I finally finished reading the book, Paul by N.T. Wright
What a fantastic work; plenty of insights and facts into the great missionary and apostle that was instrumental in sharing the good news of Jesus throughout the known world in his day. It is hard to imagine that one man could have so much influence and impact on so many people. I wanted to share two paragraphs from the end of the book which not only caught my attention but struck a chord in me as I continue to think about what it means to be a disciple of Jesus and how to be the kind of disciple that influences others to want to follow Jesus as well. I am certain that I knew this information but like with a lot of things, knowing and believing are vastly different... believing means you take action; believing should alter the course of your thinking and the trajectory of your path. I pray this section of the book impacts you like it has me.
From the book, Paul by N.T. Wright, page 407...

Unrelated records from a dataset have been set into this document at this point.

O 3.273 -4.531 13.612
O 3.304 -2.013 13.571
O 9.716 -2.02 13.571
Ge 3.261 -6.489 13.684
Sn 6.507 -3.296 13.7
O 6.511 -5.314 13.767
O 4.535 -6.512 15.124
O 6.511 -5.278 16.69

O in place of one Ge atom (Ge15O65Sn16, charge -3, atomic moments summing to 0.9 μB), loosely relaxed in r2SCAN:
96
Lattice="6.5062 -6.5062 6.0736 6.5062 6.5062 6.0736 -6.5062 -6.5062 6.0736" pbc="T T T"
Sn 0.01 -0.002 0.211
O -0.058 -1.341 1.584
O 2.206 -0.298 2.857
Sn -3.247 -3.254 3.072
Sn 3.22 -3.22 3.064
O -1.258 -3.37 3.188
O 1.231 -3.322 3.19
Sn 3.215 -0.028 4.533
Ge -0.019 -3.232 4.605
O -3.3 -4.512 4.683
O 3.257 -4.498 4.673
O 3.24 -2.037 4.717
O -0.086 -1.451 4.682
O 3.2 1.997 4.679
O 5.215 -3.206 5.993
O 5.205 3.15 5.987
Sn 0.015 -6.466 6.137
O -1.317 -3.396 6.072
Ge -3.266 -3.28 6.101
O 1.281 -3.344 6.057
Ge 3.247 -3.272 6.095
Sn -0.021 -0.148 6.117
Sn 6.491 -0.004 6.09
Ge 3.256 3.24 6.088
O -4.456 -6.542 6.193
O -1.99 -6.493 6.184
O 2.015 -6.522 6.212
O 4.471 -6.491 6.205
O 1.996 -0.008 6.2
O 4.47 0.002 6.178
O -3.291 -4.53 7.542
O 3.236 -4.51 7.517
O 3.241 -1.974 7.532
O 3.217 1.961 7.521
Ge -3.198 -6.545 7.587
Ge 3.258 -6.524 7.628
Sn -0.012 -3.277 7.646
Sn 6.505 -3.255 7.625
Ge 3.239 -0.007 7.588
Sn 6.493 3.277 7.636
O -0.011 -7.771 7.704
O 0.023 -5.27 7.744
O 6.547 -5.155 7.669
O 6.485 -1.223 7.724
O 6.509 1.248 7.705
O -0.017 -1.276 7.796
O 4.386 -6.494 9.004
O 1.973 -0.01 9.035
O 4.515 0.015 9.034
O -1.869 -6.493 9.057
Ge 0.005 -6.534 9.142
O 1.889 -6.546 9.061
Sn 3.254 -3.277 9.14
Sn 9.731 -3.261 9.147
Ge 6.501 0.044 9.113
O 8.48 -0.01 9.052
O -1.255 -9.781 9.241
O 1.235 -9.774 9.239
O -1.258 -3.277 9.26
O 1.236 -3.265 9.259
O 5.253 -3.155 9.256
O 7.726 -3.094 9.283
O 7.351 -5.536 10.043
O -0.012 -7.81 10.575

Relaxed structures from a DFT study of interstitial S inside the layer in free-standing monolayer MoS2 (2H) under 2% biaxial compression

They can include metastable forms and reference structures, such as a clean host or a free molecule. Learned potentials proposed many of the starting structures, and made any amorphous part.

A slab (Mo36S73, charge +2, net moment 2 μB), relaxed in HSE06:
109
Lattice="18.5239 0 0 -9.262 16.0422 0 0 0 19" pbc="T T F"
S 0.018 1.803 6.98
S 3.105 1.792 6.985
S 6.194 1.792 6.988
S 9.278 1.79 6.988
S 12.363 1.792 6.993
S 15.447 1.794 6.988
S -1.532 4.463 6.994
S 1.561 4.468 6.989
S 4.648 4.465 6.985
S 7.733 4.465 6.985
S 10.822 4.467 6.989
S 13.906 4.466 6.99
S -3.073 7.14 6.992
S 0.014 7.138 6.988
S 3.1 7.14 6.986
S 6.191 7.139 6.985
S 9.279 7.136 6.989
S 12.363 7.14 6.991
S -4.618 9.813 6.995
S -1.532 9.814 6.992
S 1.559 9.814 6.988
S 4.646 9.809 6.99
S 7.734 9.81 6.988
S 10.822 9.813 6.993
S -6.163 12.487 6.997
S -3.074 12.488 6.994
S 0.015 12.486 6.992
S 3.103 12.49 6.995
S 6.183 12.478 6.98
S 9.281 12.481 6.994
S -7.695 15.157 6.992
S -4.615 15.158 6.992
S -1.53 15.16 6.99
S 1.557 15.161 6.989
S 4.64 15.162 6.985
S 7.733 15.16 7.02
Mo 0.039 0.035 8.561
Mo 3.108 0.015 8.561
Mo 6.191 0.01 8.56
Mo 9.276 0.008 8.561
Mo 12.363 0.005 8.563
Mo 15.424 0.021 8.562
Mo -1.524 2.674 8.563
Mo 1.561 2.682 8.558
Mo 4.646 2.683 8.556
Mo 7.736 2.685 8.558
Mo 10.817 2.685 8.56
Mo 13.909 2.687 8.563
Mo -3.077 5.356 8.563
Mo 0.015 5.357 8.56
Mo 3.107 5.359 8.557
Mo 6.191 5.357 8.556
Mo 9.275 5.353 8.558
Mo 12.366 5.357 8.561
Mo -4.618 8.028 8.563
Mo -1.526 8.03 8.561
Mo 1.557 8.031 8.559
Mo 4.646 8.025 8.557
Mo 7.734 8.029 8.558
Mo 10.821 8.03 8.562
Mo -6.161 10.706 8.567
Mo -3.074 10.705 8.564
Mo 0.015 10.702 8.561
Mo 3.102 10.702 8.56
Mo 6.191 10.704 8.56
Mo 9.276 10.696 8.563
Mo 7.72 13.345 8.562
Mo -7.704 13.379 8.572
Mo -4.619 13.376 8.566
Mo -1.528 13.38 8.563
Mo 1.556 13.382 8.562
Mo 4.657 13.38 8.563
S 0.024 1.802 10.14
S 3.108 1.797 10.132
S 6.192 1.795 10.128

Sb -1.461 4.754 30.873
Sb -5.909 5.846 30.873
Sb -10.358 6.938 30.873
Sb 3.878 8.03 30.873
Sb -0.571 9.121 30.873
Sb -5.02 10.213 30.873
Sb -9.468 11.305 30.873

The interface (72 B, 120 Cr, 28 La and 28 Sb atoms), relaxed in r2SCAN+rVV10:
248
Lattice="6.2281 7.6429 0 -12.4563 7.6429 0 0 0 38.4" pbc="T T F"
B -9.898 9.553 7.515
B -3.67 9.553 7.515
B 2.558 9.553 7.515
Cr 0.762 3.066 7.877
Cr -11.695 8.397 7.878
Cr -5.467 8.397 7.878
Cr 0.762 8.397 7.878
Cr -5.466 10.709 7.877
Cr 0.762 10.709 7.877
Cr -1.533 1.914 8.014
Cr -7.761 9.557 8.014
Cr -1.533 9.557 8.014
Cr -3.243 3.787 8.378
Cr 2.985 3.787 8.378
Cr -9.467 7.679 8.376
Cr -3.239 7.679 8.376
Cr 2.989 7.679 8.376
Cr -3.243 11.43 8.378
Cr -4.664 5.731 8.78
Cr 1.564 5.731 8.78
Cr -4.664 13.374 8.78
Cr -7.019 4.384 9
Cr -0.791 4.384 9
B -8.699 5.733 8.957
B -2.471 5.733 8.957
B 3.757 5.733 8.957
Cr -7.019 7.082 8.998
Cr -0.791 7.082 8.998
Cr 5.438 7.082 8.998
Cr -7.019 12.027 9
Cr -10.1 9.553 9.696
Cr -3.872 9.553 9.696
Cr 2.357 9.553 9.696
B -1.952 2.817 9.845
B -8.179 8.648 9.844
B -1.951 8.648 9.844
B 4.277 8.648 9.844
B -8.18 10.46 9.845
B -1.952 10.46 9.845
B -5.075 3.811 9.86
B 1.153 3.811 9.86
B -11.303 7.653 9.862
B -5.075 7.653 9.862
B 1.153 7.653 9.862
B -5.075 11.453 9.86
Cr -0.018 1.912 10.037
Cr -6.247 9.555 10.037
Cr -0.018 9.555 10.037
B -7.647 5.733 10.52
B -1.419 5.733 10.52
B -7.647 13.376 10.52
Cr -3.106 4.441 10.684
Cr 3.122 4.441 10.684
Cr -9.335 7.024 10.684
Cr -3.107 7.024 10.684
Cr 3.122 7.024 10.684
Cr -3.106 12.084 10.684
Cr -5.485 5.733 10.914
Cr 0.743 5.733 10.914
Cr -5.485 13.376 10.914
Cr -0.797 3.829 11.339
Cr -7.025 7.638 11.338
Cr -0.797 7.638 11.338
Cr 5.431 7.638 11.338
Cr -7.025 11.472 11.339
Cr -0.797 11.472 11.339
Cr -2.3 1.911 11.752
Cr -8.528 9.554 11.752
Cr -2.3 9.554 11.752
Cr -4.713 3.222 11.968
Cr 1.515 3.222 11.968
Cr -10.942 8.242 11.968
Cr -4.714 8.242 11.968
Cr 1.514 8.242 11.968
Cr -4.713 10.864 11.968
B -0.18 1.911 12.148
B -6.408 9.554 12.148
B -0.18 9.554 12.148
Cr -7.802 5.732 12.688
Cr -1.574 5.732 12.688
Cr 4.654 5.732 12.688
B -2.748 3.821 12.84
B -5.862 4.83 12.84
B 0.366 4.83 12.84
B -5.862 6.634 12.84
B 0.366 6.634 12.84
B -8.976 7.643 12.84
B -2.748 7.643 12.84
B 3.48 7.643 12.84
B -8.976 11.464 12.84
B -2.748 11.464 12.84
B -5.862 12.473 12.84
B -5.862 14.277 12.84
Cr -3.922 5.732 12.991
Cr 2.307 5.732 12.991
Cr -3.922 13.375 12.991
B 0.92 1.911 13.552
B -5.308 9.554 13.552
B 0.92 9.554 13.552
Cr -0.77 0.601 13.723
Cr -0.77 3.221 13.723
Cr -6.998 8.243 13.723
Cr -0.77 8.243 13.723
Cr -6.998 10.864 13.723
Cr -0.77 10.864 13.723
Cr -9.413 9.554 13.94
Cr -3.185 9.554 13.94
Cr 3.043 9.554 13.94
Cr -4.684 3.809 14.33
Cr 1.531 3.819 14.346
Cr -4.692 7.644 14.32
Cr -10.925 7.651 14.337
Cr 1.545 7.657 14.336
Cr -4.689 11.459 14.331
Cr 0.031 5.739 14.748
Cr -6.2 13.381 14.748
Cr -6.216 5.724 14.756
Cr -2.384 4.39 15.007
Cr -8.602 7.064 14.984
Cr -2.385 7.052 14.994
Cr 3.86 7.07 15.02
Cr -8.596 12.046 15.01
Cr -2.377 12.039 14.989
B -4.061 5.721 15.11
B 2.18 5.738 15.113
B -4.066 13.377 15.111
Cr 0.755 1.91 15.707
Cr -5.482 9.548 15.714
Cr 0.77 9.565 15.734
B -0.415 3.821 15.843
B -3.517 2.806 15.915
B -6.66 7.646 15.895
B -0.42 7.66 15.858
B 5.807 7.657 15.902
B -3.52 8.648 15.857
B -9.746 8.655 15.867
B 2.714 8.667 15.912
B -9.741 10.457 15.879
B -3.526 10.451 15.863
B -0.434 11.442 15.92
B -6.647 11.45 15.888
Cr -1.58 1.909 16.041
Cr -1.584 9.549 15.989
Cr -7.803 9.553 15.992
B -9.186 5.733 16.486
B -2.974 5.728 16.532
B 3.283 5.735 16.537
Cr -4.684 7.022 16.627
Cr -4.69 4.425 16.658
Cr 1.559 4.453 16.669
Cr 1.566 7.035 16.659
Cr -10.906 7.052 16.663
Cr -4.689 12.069 16.662
Cr -0.862 5.744 16.898
Cr -7.061 13.356 16.93
Cr -7.055 5.723 16.954
Cr -2.409 3.814 17.522
Cr -8.592 7.666 17.47
Cr -2.388 7.663 17.486
Cr 3.855 7.663 17.515
Cr -8.604 11.45 17.512
Cr -2.365 11.429 17.464
Cr -3.909 9.56 17.723
Cr -10.157 9.573 17.751
Cr -0.074 3.246 17.898
Cr -0.086 8.193 17.938
Cr 2.322 9.564 17.893
Cr -6.346 8.211 18.047
Cr -0.06 0.595 18.08
B -7.948 9.558 18.091
Cr -6.294 10.884 18.074
Cr -0.13 10.878 18.128
B -1.746 9.528 18.203
B -1.712 1.926 18.251
Cr -3.126 13.343 18.448
B -4.321 7.586 18.531
B -4.356 3.981 18.616
Cr 3.13 5.697 18.608
Cr -3.112 5.768 18.619
B 1.905 3.824 18.703
Cr 0.761 5.716 18.729
B -10.435 7.566 18.686
B 1.934 7.562 18.655
B -4.27 11.514 18.685
B -1.125 4.894 18.788
Cr -5.548 5.827 18.76
B 5.087 6.558 18.792
B -1.145 6.612 18.932
Cr -5.437 13.421 18.905
B -7.447 4.836 18.981
B -7.512 6.554 18.997
B -7.379 12.504 18.957
La -8.59 9.999 20.633
Sb -11.271 8.138 20.802
La -3.969 8.905 20.794
La -0.525 3.292 20.905
Sb 3.005 9.395 20.858
Sb -1.303 10.601 20.921
Sb -5.891 11.612 20.875
Sb -6.628 7.325 21.028
Sb 2.051 5.061 21.062
La 0.352 7.882 21.077
Sb -2.306 6.144 21.197
La -4.891 4.442 21.305
La 4.705 6.725 21.316
La -3.117 13.233 21.263
Sb -8.53 9.943 24.184
Sb -0.504 3.365 24.282
La -11.183 8.305 24.321
Sb -4.059 8.89 24.274
La 3.04 9.412 24.337
La -1.385 10.496 24.337
La -5.859 11.563 24.324
La 2.141 5.011 24.353
La -2.272 6.142 24.364
La -6.724 7.259 24.35
Sb 0.386 7.771 24.37
Sb -3.18 13.227 24.424
Sb -4.951 4.511 24.473
Sb 4.823 6.658 24.46
La -0.507 3.395 27.632
La -4.956 4.487 27.632
Sb 2.16 5.037 27.608
Sb -2.289 6.128 27.608
La 4.832 6.671 27.632
Sb -6.738 7.22 27.608
La 0.383 7.763 27.632
Sb -11.186 8.312 27.608
La -4.066 8.854 27.632
Sb 3.05 9.404 27.608
La -8.515 9.946 27.632
Sb -1.399 10.496 27.608
Sb -5.848 11.588 27.608
La -3.176 13.222 27.632
La 2.166 5.041 30.783
La -2.283 6.133 30.783
La -6.732 7.225 30.783
La -11.181 8.317 30.783
La 3.055 9.409 30.783
La -1.393 10.501 30.783
La -5.842 11.592 30.783
Sb -0.507 3.404 30.959
Sb -4.955 4.495 30.959
Sb 4.832 6.679 30.959
Sb 0.383 7.771 30.959
Sb -4.066 8.863 30.959
Sb -8.514 9.954 30.959
Sb -3.176 13.23 30.959
Relaxed structures: NdHI2

Shear strain was applied to NdHI2 between [11-20] and [0001]. The strain is the decrease of the right angle between them, in hundredths of a radian. Indices refer to the conventional cell of the ordered crystal (P63/mmc). Only the atoms relaxed in the strained cells.

NdHI2 (P63/mmc), +0.75% shear strain between [11-20] and [0001], spin-polarized, relaxed in rVV10 (VASP):
{"group": "C2/c", "cell": {"a": 4.158, "b": 7.201, "c": 15.365, "beta": 90.43}, "sites": [["H", "4e", 0, 0.3334, 0.75], ["I", "8f", 0.0032, 0.3333, 0.3915], ["Nd", "4e", 0, 0.0001, 0.75]]}

NdHI2 (P63/mmc), +1.5% shear strain between [11-20] and [0001], spin-polarized, relaxed in rVV10 (VASP):
{"group": "C2/c", "cell": {"a": 4.158, "b": 7.201, "c": 15.366, "beta": 90.86}, "sites": [["H", "4e", 0, 0.3331, 0.75], ["I", "8f", 0.0067, 0.3336, 0.3915], ["Nd", "4e", 0, 0.0002, 0.25]]}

"God has made us what we are; or, to bring it out a different but equally valid flavor of the Greek, we are God's poetry. God's artwork. God has accomplished, and will accomplish, the entire new creation in the Messiah and by the spirit. When someone believes the gospel and discovers its life-transforming power, that person becomes a small but significant working model of that new creation. The point of being human, after all, was never simply to be a passive inhabitant of God's world. As far as Paul was concerned, the point of being human was to be an image-bearer, to reflect God's wisdom and order into the world and to reflect the praises of creation back to God. Humans were therefore made to stand at the threshold of heaven and earth - like an image in a temple, no less - and to be the conduit through which God's life would come to earth and earth's praises would rise to God. Here, then, is the point of Paul's vision of human rescue and renewal ("salvation" in traditional language): those who are grasped by grace in the gospel and who bear witness to that in their loyal belief in the One God, focused on Jesus, are not merely beneficiaries, recipients of God's mercy; they are also agents. They are poems in which God is addressing his world, and, as poems are designed to do, they break open existing ways of looking at things and spark the mind to imagine a different way to be human."